I have some question on global boundedness of weak solution to Neumann problems.
Let $u\in W^{1,2}(\Omega)$ is a weak solution for Neumannn problem $$ \mathrm{div} (A \nabla u )= \mathrm{div}\, F\quad \text{in } \Omega,\quad A\nabla u\cdot \nu = F \cdot \nu$$ i.e., $u$ satisfies $$ \int_{\Omega} A\nabla u\cdot \nabla \phi\, dx =\int_{\Omega} F \cdot \nabla \phi\, dx $$ for all $\phi \in W^{1,2}(\Omega)$. Here $A(x)=(a^{ij}(x))$ is uniformly elliptic, i.e., $$ \Vert A \Vert_{L^\infty (\Omega)} \leq B, \quad a^{ij}(x) \xi_i \xi_j \geq \delta |\xi|^2$$ for all $x\in \Omega$ and $\xi \in \mathbb{R}^n$.

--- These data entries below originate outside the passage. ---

BaZr0.25Ge0.75O3/PbHf0.25Ti0.75O3 on La0.5Bi0.5AlO3(001) by an ML model of a dielectric-dependent hybrid with spin–orbit coupling (remark: this method failed a lab check) → band offset CBM(PbHf0.25Ti0.75O3) − CBM(BaZr0.25Ge0.75O3) -0.46 eV
CaHf0.25Sn0.75O3/Sr0.5Pb0.5Zr0.25Ti0.75O3 on GdScO3(001) by an ML model of a dielectric-dependent hybrid with spin–orbit coupling (remark: this method failed a lab check) → band offset CBM(Sr0.5Pb0.5Zr0.25Ti0.75O3) − CBM(CaHf0.25Sn0.75O3) -1.32 eV
NaSb0.75Ta0.25O3/PbSnO3, coherently strained to (001)-oriented Sr0.5Pb0.5HfO3 by an ML model of a dielectric-dependent hybrid with spin–orbit coupling (remark: this method failed a lab check) → band offset CBM(PbSnO3) − CBM(NaTa0.25Sb0.75O3) 0.64 eV
LaScO3/NaNbO3 on SrSnO3(001) by an ML model of a dielectric-dependent hybrid with spin–orbit coupling (remark: this method failed a lab check) → band offset CBM(NaNbO3) − CBM(LaScO3) -2.90 eV
BaTiO3/BiSc0.25Al0.75O3, coherently strained to (001)-oriented K0.5Na0.5Ta0.75Nb0.25O3 by an ML model of a dielectric-dependent hybrid with spin–orbit coupling (remark: this method failed a lab check) → band offset CBM(BiAl0.75Sc0.25O3) − CBM(BaTiO3) 0.37 eV
PbZrO3/Sr0.5Ba0.5ZrO3, coherently strained to (001)-oriented Ba0.5Ca0.5Hf0.75Ge0.25O3 by an ML model of a dielectric-dependent hybrid with spin–orbit coupling (remark: this method failed a lab check) → band offset CBM(Ba0.5Sr0.5ZrO3) − CBM(PbZrO3) 0.99 eV
β-AlGaO3/β-In0.5Al1.5O3, coherently strained to (−201)-oriented β-Al0.5In0.25Ga1.25O3 by an ML model of a dielectric-dependent hybrid with spin–orbit coupling (remark: this method failed a lab check) → band offset CBM(β-Al1.5In0.5O3) − CBM(β-AlGaO3) 0.21 eV
BiLuO3/PbSnO3, coherently strained to (001)-oriented SrHf0.75Ti0.25O3 by an ML model of a dielectric-dependent hybrid with spin–orbit coupling (remark: this method failed a lab check) → band offset CBM(PbSnO3) − CBM(BiLuO3) -0.94 eV
β-Al0.75In0.5Ga0.75O3/β-In0.5Al1.5O3, coherently strained to (−201)-oriented β-Al0.25Ga1.75O3 by an ML model of a dielectric-dependent hybrid with spin–orbit coupling (remark: this method failed a lab check) → band offset CBM(β-Al1.5In0.5O3) − CBM(β-Al0.75In0.5Ga0.75O3) 0.82 eV
LaY0.25Sc0.75O3/LaIn0.5Sc0.5O3, coherently strained to (001)-oriented KTaO3 by an ML model of a dielectric-dependent hybrid with spin–orbit coupling (remark: this method failed a lab check) → band offset CBM(LaSc0.5In0.5O3) − CBM(LaSc0.75Y0.25O3) 0.18 eV
β-Ga0.5Al1.5O3/β-Al1.25In0.25Ga0.5O3, coherently strained to (010)-oriented β-Ga2O3 by an ML model of a dielectric-dependent hybrid with spin–orbit coupling (remark: this method failed a lab check) → band offset CBM(β-Al1.25In0.25Ga0.5O3) − CBM(β-Al1.5Ga0.5O3) -0.72 eV
CaSnO3/NaNbO3, coherently strained to (001)-oriented CaTiO3 by an ML model of a dielectric-dependent hybrid with spin–orbit coupling (remark: this method failed a lab check) → band offset CBM(NaNbO3) − CBM(CaSnO3) -1.30 eV
β-Al0.75In0.5Ga0.75O3/β-Al1.5In0.25Ga0.25O3, coherently strained to (010)-oriented β-Al0.25Ga1.75O3 by an ML model of a dielectric-dependent hybrid with spin–orbit coupling (remark: this method failed a lab check) → band offset CBM(β-Al1.5In0.25Ga0.25O3) − CBM(β-Al0.75In0.5Ga0.75O3) 1.07 eV
SrSnO3/KTa0.25Nb0.75O3 on PbSnO3(001) by an ML model of a dielectric-dependent hybrid with spin–orbit coupling (remark: this method failed a lab check) → band offset CBM(KTa0.25Nb0.75O3) − CBM(SrSnO3) -0.61 eV
BiScO3/PbTiO3, coherently strained to (001)-oriented SrTiO3 by an ML model of a dielectric-dependent hybrid with spin–orbit coupling (remark: this method failed a lab check) → band offset CBM(PbTiO3) − CBM(BiScO3) -1.00 eV
β-Ga1.5Al0.5O3/β-Ga0.75Al1.25O3, coherently strained to (001)-oriented β-Al0.5In0.25Ga1.25O3 by an ML model of a dielectric-dependent hybrid with spin–orbit coupling (remark: this method failed a lab check) → band offset CBM(β-Al1.25Ga0.75O3) − CBM(β-Al0.5Ga1.5O3) 0.71 eV
β-Al1.25In0.5Ga0.25O3/β-Al0.5In0.25Ga1.25O3, coherently strained to (001)-oriented β-In0.5Ga1.5O3 by an ML model of a dielectric-dependent hybrid with spin–orbit coupling (remark: this method failed a lab check) → band offset CBM(β-Al0.5In0.25Ga1.25O3) − CBM(β-Al1.25In0.5Ga0.25O3) -0.31 eV
β-Ga1.5Al0.5O3/β-In0.5Al0.5GaO3, coherently strained to (−201)-oriented β-Al0.25In0.25Ga1.5O3 by an ML model of a dielectric-dependent hybrid with spin–orbit coupling (remark: this method failed a lab check) → band offset CBM(β-Al0.5In0.5GaO3) − CBM(β-Al0.5Ga1.5O3) -0.15 eV
Sr0.5Ca0.5Zr0.75Sn0.25O3/SrTi0.75Hf0.25O3, coherently strained to (001)-oriented SrHf0.75Ti0.25O3 by an ML model of a dielectric-dependent hybrid with spin–orbit coupling (remark: this method failed a lab check) → band offset CBM(SrHf0.25Ti0.75O3) − CBM(Sr0.5Ca0.5Zr0.75Sn0.25O3) -2.04 eV
β-Al1.5In0.25Ga0.25O3/β-In0.5Al0.5GaO3, coherently strained to (−201)-oriented β-Al1.5Ga0.5O3 by an ML model of a dielectric-dependent hybrid with spin–orbit coupling (remark: this method failed a lab check) → band offset CBM(β-Al0.5In0.5GaO3) − CBM(β-Al1.5In0.25Ga0.25O3) -0.99 eV
β-AlGa0.75In0.25O3/β-AlGa0.5In0.5O3, coherently strained to (001)-oriented β-Ga2O3 by an ML model of a dielectric-dependent hybrid with spin–orbit coupling (remark: this method failed a lab check) → band offset CBM(β-AlIn0.5Ga0.5O3) − CBM(β-AlIn0.25Ga0.75O3) -0.40 eV
β-Ga0.75Al1.25O3/β-Ga2O3, coherently strained to (001)-oriented β-Ga2O3 by an ML model of a dielectric-dependent hybrid with spin–orbit coupling (remark: this method failed a lab check) → band offset CBM(β-Ga2O3) − CBM(β-Al1.25Ga0.75O3) -1.10 eV
β-Ga1.25Al0.75O3/β-In0.5Al0.5GaO3, coherently strained to (001)-oriented β-Al1.5In0.5O3 by an ML model of a dielectric-dependent hybrid with spin–orbit coupling (remark: this method failed a lab check) → band offset CBM(β-Al0.5In0.5GaO3) − CBM(β-Al0.75Ga1.25O3) -0.65 eV
CaGeO3/Sc0.5La0.5AlO3, coherently strained to (001)-oriented Ba0.5Sr0.5TiO3 by an ML model of a dielectric-dependent hybrid with spin–orbit coupling (remark: this method failed a lab check) → band offset CBM(La0.5Sc0.5AlO3) − CBM(CaGeO3) 2.77 eV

I want to show that if $F \in L^q(\Omega)$, $q>n$, then $u\in L^\infty(\Omega)$ and $$ \Vert u \Vert_{L^\infty(\Omega)} \leq C \Vert F \Vert_{L^q(\Omega)} $$ for some constant $C>0$.

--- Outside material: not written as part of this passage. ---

film of Ta2O5 (100) on K2Pt (111) by ML-r²SCAN+rVV10 (remark: this method failed a lab check) → work of separation 0.66 J m-2
trigonal MnRe3B12 in P-3m1 by ML-DFT (r2SCAN) → average linear thermal expansion coefficient at 300 K 4.4 10⁻⁶/K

In the case of Dirichlet problem, we can prove similar conclusion via De Giorgi type argument due to Stampaccia and Moser type argument. It seems that the result is quite classical, but I cannot find exact reference on this result. I tried to prove it via Moser type argument, but I fail to conclude the desired result.
Thanks in advance.
Add : Here is my trial (not rigorous for the check whether I can use Moser's approach) Set $w=u^+$. Note that $$ w^\beta \nabla w = \frac{1}{\beta+1} \nabla(w^{\beta+1})$$ Testing $\phi=w^{\beta}$, we obtain via Young's inequality that $$ \frac{4}{(\beta+1)^2} \int_\Omega |\nabla w^{(\beta+1)/2}|^2 dx =\int_\Omega w^{\beta-1} |\nabla w|^2 dx \leq \int_\Omega w^{\beta-1} |F|^2 dx.$$
Using Sobolev's embedding theorem and Holder's inequality we get \begin{align*} \Vert w^{(\beta+1)/2} \Vert_{L^{2^*}(\Omega)} &\leq C\Vert w^{(\beta+1)/2} \Vert_{L^2(\Omega)}+C\Vert \nabla(w^{(\beta+1)/2}) \Vert_{L^2(\Omega)}\\ &\leq C\Vert w\Vert_{L^{(\beta+1)}}^{(\beta+1)/2} + C(\beta+1) \Vert{w^{\beta-1}}\Vert_{L^{p/(p-2)}(\Omega)}^{1/2} \Vert F \Vert_{L^p(\Omega)}^{1/2} \end{align*} I'm not sure to conclude the iteration due to the term $\Vert w\Vert_{L^{(\beta+1)}}^{(\beta+1)/2}$.